1

I'm trying to extract some information from a website.

There is a section looking like that:

<th>Some text here</th><td>text to extract</td>

I would like to find (with regexp or other solution) the part starting with some text here and extract the text to extract from that.

I was trying to use following regexp solution:

$reg = '/<th>Some text here<\/th><td>(.*)<\/td>/'; 
preg_match_all($reg, $content, $result, PREG_PATTERN_ORDER);

print_r($result);

but it gives me just empty array:

Array ( [0] => Array ( ) [1] => Array ( ) )
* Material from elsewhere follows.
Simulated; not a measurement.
{"formula": "Rb2GaTiBr6", "space_group": "P2_1/c", "property": "orbital make-up of the electronic states", "method": {"name": "r²SCAN+U+rVV10 (U = 1.4 eV on Ti), with Löwdin's projections of the states", "program": "our DFT code", "known_error": "In our tests on eleven compounds of Cr to Ni, VASP's U, which acts on other orbitals than our DFT code's, gave the d states 1 to 9 points more of the valence edge, in one made the lowest empty state another band's, and moved the d states' centre up by up to 0.4 eV and the anion's p down by up to 0.6 in the five where those were compared, while another choice of orbitals often changes a share by 10 to 60% of itself."}, "notes": ["Our DFT code projects the states on free atoms' orbitals, made orthogonal by Löwdin's method, and our own script averages over energy, so counts and shares are approximate.", "A shell's centre is the mean energy of the middle 80% of its filled states, over all its element's atoms, and its marks are the means around their 10% and 90% points. Its count includes its share of the bonds, so a formally empty shell has one too.", "Energies are from the valence-band top, and states are counted down to −17 eV. A shell may have gaps between its marks, so its centre is a mean and needn't be a level. Weight in a distant band can pull a mark far out, and the centre too.", "The U lowers the filled states of the shell that it acts on and raises the empty ones, so these figures depend on its size.", "The shares of the highest filled and the lowest empty state are means over any states that are degenerate with them. Those within 0.3 eV can differ, since a flatter band nearby can outweigh that state.", "The rest of the states lies in shells that aren't named, such as most elements' outer s, or in no orbital, as between the atoms. Most metals' empty p shells aren't projected on, so their neighbours' counts and shares take in part of that weight.", "These states are calculated without spin–orbit coupling, which would split Br 4p and Rb 4p.", "The remaining notes are on the crystal's structure and ground state.", "In our tests on five chlorides and bromides, the gap in r²SCAN with a U was up to 1.5 eV too narrow.", "r²SCAN+U+rVV10 can choose the wrong magnetic order, or give one to a crystal that really has none.", "A U can give moments to a compound with one d electron that really has none, as it does the metal SrVO₃, and VO₂, whose ions really pair."], "caution": "The crystal's structure or ground state is in some doubt; see the notes after the results.", "values": {"filled_shells": {"Rb 4p": {"electrons_per_atom": 6.0, "centre_eV": -10.11, "lower_mark_eV": -10.2, "upper_mark_eV": -10.1}, "Ga 4s": {"electrons_per_atom": 1.9, "centre_eV": -3.01, "lower_mark_eV": -5.4, "upper_mark_eV": -0.2}, "Ga 4p": {"electrons_per_atom": 1.0, "centre_eV": null, "lower_mark_eV": null, "upper_mark_eV": -1.9}, "Ti 3d": {"electrons_per_atom": 2.5, "centre_eV": -1.98, "lower_mark_eV": null, "upper_mark_eV": 0.0}, "Br 4p": {"electrons_per_atom": 5.5, "centre_eV": -2.32, "lower_mark_eV": -3.7, "upper_mark_eV": -1.3}}, "shares_within_0.3_eV_of_the_valence_band_top_percent": {"Br 4p": 39, "Ti 3d": 38, "Ga 4s": 20, "the rest": 3}, "shares_within_0.3_eV_of_the_conduction_band_bottom_percent": {"Ti 3d": 86, "Br 4p": 10, "Ga 4p": 2, "the rest": 2}, "shares_of_the_highest_filled_state_percent": {"Ti 3d": 63, "Br 4p": 30, "Ga 4s": 6, "the rest": 2}, "shares_of_the_lowest_empty_state_percent": {"Ti 3d": 84, "Br 4p": 8, "Ga 4p": 5, "the rest": 3}}, "structure": {"cell": {"a": 7.589, "b": 7.818, "c": 13.422, "beta": 125.39}, "sites": [["Rb", "4e", 0.2712, 0.0674, 0.7494], ["Ga", "2a", 0, 0, 0], ["Ti", "2d", 0.5, 0, 0.5], ["Br", "4e", 0.1953, -0.0002, 0.2672], ["Br", "4e", 0.2534, 0.684, 0.0368], ["Br", "4e", 0.3517, 0.221, 0.0314]], "relaxed_in": "r²SCAN+U+rVV10 (U = 1.4 eV on Ti)", "starting_structure": "a calculated one from the Alexandria database"}, "ground_state": {"method": "r²SCAN+U+rVV10", "program": "our DFT code", "energy_above_hull_meV_per_atom": 56, "magnetic_order": "antiferromagnetic"}, "notes_on_the_results": {"notes": ["Part of Ga 4p lies far down, among the s bands, which pull its lower mark down to −14.6 eV, and can pull its centre too, which comes out at −5.29 eV, so neither is given as a value.", "Part of Ti 3d lies far down, among the s bands, which pull its lower mark down to −5.4 eV, so that isn't given as a value.", "The highest energy at which Rb 4p holds most of the states is −10.03 eV, and the next band begins 4.35 eV above that.", "The remaining notes are on the crystal's structure and ground state.", "The spins lie 7.6 Å or more apart and hardly couple, so they would be paramagnetic at all but the lowest temperatures.", "The electrons with a U may settle in several states, and this is the lowest that a search found in this cell."]}, "run_times": {"this_property": ["Our DFT code, r²SCAN+U+rVV10 single point with density of states (40 atoms, 36 k-points, 175-point k-mesh for the density of states, spin-polarised): 5.1 min on 16 vCPUs (Intel Xeon)."]}}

How should I construct my regular expression to extract wanted value? Or what other solution can I use to extract it?

Gacek
  • 10,184
  • 9
  • 54
  • 87
  • 1
    This works fine ... unable to reproduce your prob ... – Bobot Aug 05 '16 at 15:36
  • 1
    Can confirm @Bob0t it works fine. At least regex is correct for sure – Kovpaev Alexey Aug 05 '16 at 15:41
  • 1
    @mmm: this explanation has nothing to do with modern regex engines *(in particular the one used by PHP)*, it's about "regular expressions" in a computer science meaning. In short, the current question isn't a duplicate of this question since it speaks about something different *(the explanation becomes wrong if you try to apply it to the regex engines used in PHP, Perl, Ruby, .net ...)* – Casimir et Hippolyte Aug 05 '16 at 15:44
  • @CasimiretHippolyte still you shouldn't use regex for parsing html. php has it's own DOM parser for this.# – baao Aug 05 '16 at 15:48
  • Well, as I said in my question, I'm not sticking to the regexp solution. I just need to extract the value, no matter if I use regexp, dom crawler etc. – Gacek Aug 05 '16 at 15:56
  • It works fine for me too. Please see the sandbox: http://sandbox.onlinephpfunctions.com/code/d77a13f7cb5f3c605512c295e1ef16605020bc20 – Alan Aug 05 '16 at 17:17

2 Answers2

3

Using XPath:

$dom = new DOMDocument;
libxml_use_internal_errors(true);
$dom->loadHTML($html);
libxml_clear_errors();

$xp = new DOMXPath($dom);

$content = $xp->evaluate('string(//th[.="Some text here"]/following-sibling::*[1][name()="td"])');

echo $content;

XPath query details:

string(  # return a string instead of a node list
    //   # anywhere in the DOM tree
    th   # a th node
    [.="Some text here"] # predicate: its content is "Some text here"
    /following-sibling::*[1] # first following sibling
    [name()="td"] # predicate: must be a td node
)

The reason your pattern doesn't work is probably because the td content contains newlines characters (that are not matched by the dot .).

Casimir et Hippolyte
  • 88,009
  • 5
  • 94
  • 125
1

you could use a DOMDocument for this.

$domd=@DOMDocument::loadHTML($content);
$extractedText=NULL;
foreach($domd->getElementsByTagName("th") as $ele){
    if($ele->textContent!=='Some text here'){continue;}
    $extractedText=$ele->nextSibling->textContent;
    break;
}
if($extractedText===NULL){
//extraction failed
} else {
//extracted text is in $extractedText
}

(regex is generally a bad tool for parsing HTML, as someone in comments have already pointed out)

hanshenrik
  • 19,904
  • 4
  • 43
  • 89